Even so, it is still a lot of trouble to reinstall the os and all your programs to get the computer back to the perfect setup you had initially.
My conclusion: don't trust any of them.
 
I replaced all the drives in my daily-use PC with Seagate Barracuda IDE's, 120, 160 and 200 GB last summer. It was like pulling teeth to get my rebates from Seagate (bought them from Fry's Outpost.com), but finally got the bucks. I think the last one was over 7 months from purchase (!), and around $50.

I got them more than anything because of their reputation for quietness. My main PC doubles as an HTPC. Eh, I do everything on this box. Also, they have a very liberal warranty these days - 5 years!! I have a couple of Maxtor HD's, actually every HD I've ever owned. Knock on wood, I haven't lost one yet, although the first Maxtor I got developed bad sectors rather early and I RMA'd it, chipping in an extra $100 to upgrade from a 2.0 to a 2.7 GB drive. I did dismantle my first HD a few months ago for fun and the magnets, a 220 MB.
 
: Synergyman
The way I do my backups is as follows;
I use to Sata Raid arrays as main drives in my machines.
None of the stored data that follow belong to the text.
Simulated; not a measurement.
{"formula": "KHfS2F", "space_group": "P2_1/m", "property": "point defect", "of": {"defect": "Pm on K's site"}, "method": {"name": "r²SCAN supercell at one k-point, searched from several starting structures in PBEsol, corrected for its size, and set against HSE06's band edges, with the 4f electrons of Pm held in the core, as many as Pm³⁺ has", "program": "VASP 6.6.1, with our DFT code for the band edges and the permittivity, and pydefect 0.10.1 for the correction", "known_error": "This sort of defect wasn't checked systematically, but donors' levels deeper than 0.1 eV were 0.4 eV from measured ones on average, and anion vacancies' 0.6 eV; any level at which the 4f shell of Pm gains or loses an electron is missing, and so is any charge that needs one; formation energies were 0.5 eV off for Schottky and Frenkel pairs, nearly all in halides, and a like calculation of neutral oxygen vacancies was 0.8 eV off."}, "notes": ["Charges from +2 to 0 were calculated, in a supercell of 50 atoms whose images lie 10.3 Å apart. There, at one mean-value k-point, away from Γ, VASP relaxed ten defect structures with PBEsol, and then, with r²SCAN, the best at each charge that the defect held. A relaxation stops, often at its first step in the second functional, once it is predicted to gain under 4 meV more in the first or 8 meV in the second, and that gain is counted. One that runs out of steps may have up to 50 meV left. The size correction (after Kumagai and Oba) uses a static permittivity of 6 to 27 by axis.", "The 4f electrons of Pm are held in the core, so any band edge, level or trapping that they would bring is left out.", "The remaining notes are on the crystal's structure and ground state.", "The gap in r²SCAN is typically 20 to 30% too narrow, by our tests."], "caution": "Some of these results are doubtful; see the notes after them.", "values": {"host_band_gap_eV": 2.75, "stable_charges": [2, 1], "further_charges_may_be_stable": true, "transition_levels": [{"charges": "+2/+1", "above_valence_band_eV": null, "below_conduction_band_eV": null}], "formation_energy_with_fermi_level_at_valence_band_top_eV": {"+2": -3.06, "+1": null}, "formation_energy_with_fermi_level_in_mid_gap_eV": -0.31, "growth_for_these_energies": {"favours_the_defect": "most", "chemical_potentials_from_elements_at_0_K_eV": {"Pm": -3.29, "K": -1.55}, "in_equilibrium_with": ["solid K₂HfS₂F₂ from our own calculations", "solid PmF₃ (structure by analogy)", "solid KHf₂S₄ (structure by analogy)"]}, "unpaired_electrons_outside_4f_shells": {"+2": 0, "+1": 1}}, "structure": {"cell": {"a": 7.565, "b": 3.702, "c": 8.61, "beta": 107.87}, "sites": [["K", "2e", 0.203, 0.25, 0.3039], ["Hf", "2e", 0.3259, 0.25, 0.8231], ["S", "2e", 0.657, 0.25, 0.3662], ["S", "2e", 0.6822, 0.25, 0.9657], ["F", "2e", 0.0506, 0.25, 0.7591]], "relaxed_in": "r²SCAN", "starting_structure": "a guess, made by putting other elements into another crystal's structure, and relaxing or resizing it with learned potentials"}, "ground_state": {"method": "r²SCAN", "program": "our DFT code", "energy_above_hull_meV_per_atom": 0, "magnetic_order": "none"}, "notes_on_the_results": {"notes": ["Aligned by the mean electrostatic potential, HSE06's valence-band top lies 0.34 eV below r²SCAN's, and its conduction-band bottom 0.20 eV above r²SCAN's, whose gap is 2.21 eV with the supercell's settings. These values leave out spin–orbit coupling, which hardly changes the ground state's gap. Unless it is said below, a deep level stays put while those edges move, so its depth changes by that edge's shift.", "It isn't known whether the defect can turn negative.", "At a charge of +2, it has 2 F at 2.35 Å and 5 S at 2.84 to 3.30 Å, where K had 2 F at 2.60 Å and 5 S at 3.28 to 3.31 Å. At a charge of +1 the defect has the localised electron. 34% of its orbital is on one Hf, with 33% in all on two more Hf and 8% on one Pm nearby. The first Hf's bond to F, of 1.96 Å, hardly changes, and its 5 bonds to S, of 2.52 to 2.62 Å, lengthen by between 0.00 and 0.06 Å. Farther out, one Pm at 4.40 Å moves most, by 0.36 Å inwards.", "The following capture's numbers are only for information, and aren't settled, since the energy of one of its two charges isn't. At a charge of +1 the defect can capture a hole from the valence-band top, which frees 1.97 eV. The atoms then move, by 4.6 amu^½ Å in mass-weighted distance, and give 0.50 eV to phonons, so the emission peaks at 1.47 eV. Of that relaxation, 0.30 eV is the correction for the cell's size, mostly for the ions' polarisation beyond it. The motion and its forces are only those within the cell. By the forces that set off that motion, the phonons' mean energy is 29 meV, and so the Huang–Rhys factor is 17. That makes the band 0.29 eV wide at half its height in the cold, and 0.40 eV at 300 K. The two states' parabolas cross 1.1 eV up, which is the classical barrier to capture without light. Any error in HSE06's gap passes into these energies.", "At a charge of +1 the electron is loosely trapped. In our tests such ones came out up to 1.1 eV deeper than in HSE06, so that charge's energy and levels aren't settled. Whether a charge more negative than +1 is stable isn't known, since that turns on an energy that this method can't give.", "These numbers aren't settled, and are only for information. With the Fermi level at the valence-band top, the formation energy came out at −1.09 eV at a charge of +1 and 1.57 eV or less at 0. A bound isn't a run's energy, but that of the next charge with a weakly bound carrier added. A localised carrier's energy is from an orbital of the distorted cell without it, and moves with its band edge from r²SCAN to HSE06. Counted from the valence-band top, the runs put the level (+2/+1) at 1.97 eV.", "F₂ is taken as no richer than at 1000 K and 1 bar, and all else is at 0 K. With the Fermi level less than 1.53 eV above the valence-band top its energy is below zero, so it would form until it had pushed the Fermi level back.", "Only the nearest neighbours are listed, so longer bonds may be left out. HSE06 often makes so wide a gap too narrow, by a few tenths of an eV or, in the widest, by over 2 eV, so levels may lie further from one edge or both than is given, and one just inside the true gap may be missed. The edges' error also passes into the formation energies of charged states, and of those with a shallow or localised carrier."]}, "run_times": {"this_property": ["Our DFT code, r²SCAN single point (10 atoms, 36 k-points): 15 s on 4 vCPUs (Intel Xeon).", "Our DFT code, HSE06 single point with band energies (10 atoms, 48 k-points, bands at 2 k-points): 1.9 min on 16 vCPUs (Intel Xeon).", "Our DFT code, r²SCAN single point with band energies (10 atoms, 80 k-points, bands at 4 k-points): 20 s on 4 vCPUs (Intel Xeon).", "Our DFT code, r²SCAN DFPT Γ-point phonons, permittivity and Born charges with their ground state (10 atoms, 72 k-points, further k-points of its own for the field's response): 42 s on 16 vCPUs (AMD EPYC).", "pydefect, finite-size charge corrections, 17 runs: 2 to 3 s each on 4 vCPUs (Intel Xeon), summing to 40 s.", "Its runs, timed or not, include those on the perfect crystal, and any on an element, but not those behind its hull of competing phases."]}}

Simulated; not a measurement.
{"material": "bilayer Zr₅As₂Te₄", "family": "van der Waals bilayers", "design": {"layer": "Zr5As2Te4"}, "joint": "bilayer Zr₅As₂Te₄", "method": "Two layers in vacuum, at 0 K, with their atoms and lattice relaxed in r²SCAN+rVV10 (PAW, 500 eV, and 700 eV for the lattice). They are also pressed up to 1.2 Å closer and relaxed again, and the lower minimum is kept. Stiffnesses are those between the layers' centres of mass, with each plane of atoms free to move as a whole, and that for shear is the mean of two directions. The parted layers keep the joint's lattice. Where a crystal has two unlike gaps that alternate, only one is calculated. Band gaps are found on a k-mesh, where any spin–orbit shift is r²SCAN's, and any shift to HSE06 is interpolated from a mesh that may be coarser. Energies and forces have no spin–orbit coupling or dipole correction. No other stacking, magnetic order or charge-density wave is sought.", "check_against_measurements": {"summary": "Against the shear modes of few-layer graphene, hBN and 18 stacks of chalcogenides, measured by Raman scattering or pump and probe, the mean shear stiffness was 38% off in a change between two of them, and it met the check's bar only without Bi₂Te₃ (Zhao et al., 2014), which had been set aside beforehand. It was too low in every case, and by 26 to 62% in the tellurides, among them MnBi₂Te₄ (Bartram et al., 2022), the only magnet or ternary, and one crystal's softer direction was threefold off (Froehlicher et al., 2017). Against breathing modes the normal stiffness was too low in 17 of 20 crystals, and most of its error is from Bi₂Te₃ and MnBi₂Te₄, whose measurements others contradict. The gap was 0.15 Å wider on average than 26 bulk crystals' (Crystallography Open Database), or 0.08 Å without the four whose outermost atoms are pnictogens. The work of separation missed its bar, and at 0.19 J/m² off in a change did no better than predicting none.", "properties": {"shear stiffness": {"bar": "met", "least_change_taken_as_resolved": "40%"}, "normal stiffness": {"bar": "missed, with an error in a change of 76% on all 20 crystals, against a bar of 28%, and 104% for predicting no change", "least_change_taken_as_resolved": "80%"}, "gap between the layers": {"bar": "missed, with an error in a change of 0.33 Å, against a bar of 0.15, and 0.64 for predicting no change", "least_change_taken_as_resolved": "0.35 Å"}}, "failed": {"work of separation": "an error in a change of 0.19 J/m², against a bar of 0.10 and 0.19 for predicting no change"}}, "start": "The layers began as they lie in a library's structure of the crystal, which a learned potential had relaxed. The library doesn't list that structure as measured. Their gap began at 3.94 Å. Once relaxed, they were pressed 1.2 Å closer and relaxed again, which led to the same energy, within 0.002 J/m².", "spins": "The calculation has no spin polarisation.", "k_mesh": [16, 16], "values": {"normal_stiffness_GPa_per_nm": 44.0, "breathing_mode_per_cm": 13.1, "breathing_mode_share_of_rigid_motion": 0.98, "shear_stiffness_GPa_per_nm": 16.8, "shear_modes_per_cm": [8.1, 8.2], "gap_between_outermost_nuclei_angstrom": 3.264, "nearest_atoms": "Te–Te", "nearest_distance_angstrom": 3.96, "work_of_separation_J_per_m2": 0.382, "rigid_pull_angstrom_and_J_per_m2": [[-0.357, 0.0512], [-0.177, 0.0107], [0.003, 0.0], [0.183, 0.0083], [0.363, 0.028], [0.543, 0.0538], [0.723, 0.0821], [0.903, 0.1106], [1.083, 0.1379]], "one_layer_as_it_lies_in_the_joint": {"method": "r²SCAN+rVV10 without spin–orbit coupling", "band_gap_eV": 0}, "bilayer": {"method": "r²SCAN+rVV10 without spin–orbit coupling", "band_gap_eV": 0}}, "structure_before_relaxing": {"lattice_angstrom": [[3.8929, 0.0, 0.0], [-1.9464, 3.3713, 0.0], [0.0, 0.0, 54.0]], "symbols": ["Zr", "As", "Zr", "Te", "Zr", "Zr", "Te", "Te", "Zr", "As", "Te", "Zr", "As", "Zr", "Te", "Zr", "Zr", "Te", "Te", "Zr", "As", "Te"], "positions_angstrom": [[0.0, 0.0, 20.227], [1.946, 1.124, 21.682], [0.0, 0.0, 16.334], [0.0, 2.248, 18.225], [0.0, 2.248, 23.179], [0.0, 0.0, 12.44], [1.946, 1.124, 14.442], [0.0, 0.0, 25.032], [1.946, 1.124, 9.488], [0.0, 2.248, 10.985], [0.0, 0.0, 7.635], [1.946, 1.124, 41.56], [0.0, 2.248, 43.015], [1.946, 1.124, 37.666], [0.0, 0.0, 39.558], [0.0, 0.0, 44.512], [1.946, 1.124, 33.773], [0.0, 2.248, 35.775], [1.946, 1.124, 46.365], [0.0, 2.248, 30.821], [0.0, 0.0, 32.318], [1.946, 1.124, 28.968]], "layer": [0, 0, 0, 0, 0, 0, 0, 0, 0, 0, 0, 1, 1, 1, 1, 1, 1, 1, 1, 1, 1, 1]}, "structure": {"lattice_angstrom": [[3.877, 0.0, 0.0], [-1.9385, 3.3575, 0.0], [0.0, 0.0, 54.0]], "symbols": ["Zr", "As", "Zr", "Te", "Zr", "Zr", "Te", "Te", "Zr", "As", "Te", "Zr", "As", "Zr", "Te", "Zr", "Zr", "Te", "Te", "Zr", "As", "Te"], "positions_angstrom": [[0.0, 0.0, 20.566], [1.938, 1.119, 22.017], [0.0, 0.0, 16.696], [0.0, 2.238, 18.577], [0.0, 2.238, 23.518], [0.0, 0.0, 12.829], [1.938, 1.119, 14.816], [0.0, 0.0, 25.366], [1.938, 1.119, 9.876], [0.0, 2.238, 11.375], [0.0, 0.0, 8.024], [1.938, 1.119, 41.168], [0.0, 2.238, 42.622], [1.938, 1.119, 37.301], [0.0, 0.0, 39.181], [0.0, 0.0, 44.121], [1.938, 1.119, 33.431], [0.0, 2.238, 35.42], [1.938, 1.119, 45.973], [0.0, 2.238, 30.479], [0.0, 0.0, 31.98], [1.938, 1.119, 28.631]], "layer": [0, 0, 0, 0, 0, 0, 0, 0, 0, 0, 0, 1, 1, 1, 1, 1, 1, 1, 1, 1, 1, 1]}, "run_times": ["r²SCAN+rVV10 relaxation of the lattice in the DFT code, 2 runs (22 atoms): 236 to 331 s each on 16 vCPUs (AMD EPYC).", "r²SCAN+rVV10 relaxation, 3 runs (11 to 22 atoms): 20 to 73 s each on 16 vCPUs (AMD EPYC, Intel Xeon).", "r²SCAN+rVV10 single points, 19 runs (22 atoms): 86 to 2,737 s each on 16 vCPUs (AMD EPYC, Intel Xeon).", "r²SCAN+rVV10 band edges, 2 runs (11 to 22 atoms): 12 to 39 s each on 16 vCPUs (AMD EPYC, Intel Xeon)."]}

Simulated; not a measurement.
{"formula": "Ba2GaSe4", "space_group": "P2_1/c", "property": "relaxed structure and ground state", "method": {"name": "B3LYP", "program": "dft", "in_general": "The crystal is relaxed with density functional theory in a plane-wave PAW code, using B3LYP, a hybrid functional that was fitted to molecules, with a fifth of exact exchange, with spin. DFT starts from a learned potential's guess (PET-MAD or PET-OMat) where that lies near the starting structure, and from the starting structure too where the guess goes far. A few collinear magnetic orders are tried wherever a moment survives, and the relaxation keeps the starting symmetry unless such an order lowers it. All this is at 0 K, for perfectly ordered crystals, without zero-point energy, spin–orbit coupling, a Hubbard U or long-range dispersion forces. Here r²SCAN relaxes each crystal first and searches its magnetic orders. B3LYP then relaxes it again on a coarser k-mesh, and its energy is corrected to the usual mesh by the change that r²SCAN shows between the two. In HSE06, where we tested it, that leaves an error of about 2 meV per atom in an insulator, and up to 20 in a metal. Where both functionals give a crystal no moments and a gap of over 0.15 eV, and r²SCAN shows that the coarser mesh displaces its structure, that is corrected in the same way."}, "structure": {"cell": {"a": 13.514, "b": 6.583, "c": 21.554, "beta": 104.72}, "sites": [["Ba", "4e", 0.0326, 0.2321, 0.1862], ["Ba", "4e", 0.1186, 0.2379, 0.4611], ["Ba", "4e", 0.3566, 0.7444, 0.451], ["Ba", "4e", 0.3931, 0.2327, 0.2826], ["Ga", "4e", 0.199, 0.6863, 0.5971], ["Ga", "4e", 0.3845, 0.1781, 0.5985], ["Se", "4e", 0.0831, 0.7265, 0.1594], ["Se", "4e", 0.1146, 0.7352, 0.4822], ["Se", "4e", 0.185, 0.0521, 0.3252], ["Se", "4e", 0.1867, 0.0815, 0.8235], ["Se", "4e", 0.2296, 0.1825, 0.1238], ["Se", "4e", 0.3744, 0.6913, 0.1127], ["Se", "4e", 0.3831, 0.2473, 0.489], ["Se", "4e", 0.4598, 0.7364, 0.3222]], "relaxed_in": "B3LYP", "starting_structure": "a calculated one from the Materials Project", "before_relaxation": {"space_group": "P2_1/c", "cell": {"a": 13.436, "b": 6.541, "c": 21.035, "beta": 104.29}, "sites": [["Ba", "4e", 0.0275, 0.2315, 0.1876], ["Ba", "4e", 0.1184, 0.2372, 0.462], ["Ba", "4e", 0.3542, 0.7432, 0.4515], ["Ba", "4e", 0.3932, 0.235, 0.2838], ["Ga", "4e", 0.1965, 0.6831, 0.5998], ["Ga", "4e", 0.3849, 0.1769, 0.5982], ["Se", "4e", 0.0793, 0.7272, 0.1644], ["Se", "4e", 0.1108, 0.735, 0.4827], ["Se", "4e", 0.1867, 0.0503, 0.3258], ["Se", "4e", 0.1879, 0.0802, 0.8251], ["Se", "4e", 0.2286, 0.1868, 0.1258], ["Se", "4e", 0.3726, 0.693, 0.1157], ["Se", "4e", 0.3837, 0.2453, 0.4857], ["Se", "4e", 0.4579, 0.7362, 0.3218]]}}, "values": {"volume_Å3_per_atom": 33.12, "density_g_per_cm3": 4.73, "formation_energy_eV_per_atom": -1.669, "band_gap_eV": 2.41, "least_direct_gap_eV": 2.41, "magnetic_order": "none"}, "notes_on_the_results": {"notes": ["Relaxed Ba₂GaSe₄: space group P2_1/c, 56 atoms in the primitive cell, 33.12 Å³ per atom, 4.73 g/cm³", "Neighbours: Ba1 has 9 Se at 3.29 to 4.02 Å. Ba2 has 8 Se at 3.25 to 3.66 Å. Ba3 has 8 Se at 3.37 to 3.77 Å [BaSe₈ triangular dodecahedron]. Ba4 has 7 Se at 3.36 to 3.59 Å. Ga1 and Ga2 have 4 Se at 2.38 to 2.50 Å [GaSe₄ tetrahedron, angles 101 to 127°]. Se1 has 1 Ga at 2.38 Å and 4 Ba (3 at 3.25 to 3.48 and 1 at 4.02 Å). Se2 has 1 Ga at 2.47 Å and 5 Ba at 3.31 to 3.67 Å. Se3 and Se4 have 1 Se at 2.41 Å and 5 Ba at 3.36 to 3.77 Å. Se5 has 2 Ga at 2.47 and 2.50 Å (114° apart) and 3 Ba (1 at 3.29, 1 at 3.49 and 1 at 3.59 Å). Se6 has 2 Ga at 2.44 and 2.46 Å (113° apart) and 2 Ba at 3.38 and 3.46 Å. Se7 and Se8 have 1 Ga at 2.40 to 2.42 Å and 4 Ba at 3.37 to 3.48 Å. The shortest Ba–Ga distance is 3.94 Å.", "Formation energy: −1.669 eV per atom, from bcc Ba (space group Im-3m), α-Ga (space group Cmce) and trigonal Se (space group P3_121).", "Magnetism: no moments.", "r²SCAN had relaxed the crystal to 31.15 Å³ per atom.", "Band gap (B3LYP): 2.41 eV, direct, at the zone-boundary point k = (0, 0.5, 0). On this structure r²SCAN's gap is 1.41 eV, and direct. Here k is in the reciprocal axes of the conventional cell."]}, "run_times": {"this_calculation": ["The learned potential PET-MAD, first guess at the structure, which DFT may not use (56 atoms): 14 s on 4 vCPUs (AMD EPYC).", "r²SCAN single point, 3 runs (56 atoms): from 46 s (24 k-points) to 87 s (32 k-points) on 16 vCPUs (Intel Xeon), summing to 3.1 min.", "r²SCAN single point (56 atoms, 3 k-points): 27 s on 4 vCPUs (Intel Xeon).", "r²SCAN relaxation (56 atoms, 8 k-points, 5 steps): 40 s on 16 vCPUs (AMD EPYC).", "B3LYP relaxation (56 atoms, 3 k-points, 6 steps): 3.9 min on 32 vCPUs (Intel Xeon).", "r²SCAN single point with band energies, 2 runs (56 atoms, 6 k-points): 1.8 min (bands at 38 k-points) and 2.6 min (bands at 42 k-points) on 16 vCPUs (Intel Xeon).", "B3LYP single point with band energies (56 atoms, 4 k-points, bands at 1 k-point): 1.8 min on 32 vCPUs (AMD EPYC).", "Together these used 5.3 vCPU-hours."]}}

I work with one array and use the second as a backup. As a backup program I use Acronics True Image Server. On shutdown I fitt a floppy with the backup program. It loads it up and does an incremental backup of my main array, then the batchfile resets and changes the parameters for the next boot to the backed up system. This way I could only possible loose one days work in case of catastrophic drive failure. You can do the same with only two normal drives. In other words I always use a new drive system aftere rebboot. I hope this might help you.
Regards
Regards

Jurgen
 
I've had no trouble ever with hard drives until recently. I have used western digital and hitachi drives as well as fujitsu. All very reliable until..... January this year.

1 Hitatchi deskstar (Or should that be deathstar?) went bad in a Raid array and took the others with it! (One crashed and blew the NVRAM’s of the others – so much for RAID protection!)

I replaced the Hitachi's with western digitals - 1 of which only lasted 10 seconds before crashing quite spectacularly! – replaced foc of course – but delayed me by a week or two)

The Seagate drive on my Dad’s PC is in its death throws.

So I’m wondering who makes the best drives these days as well.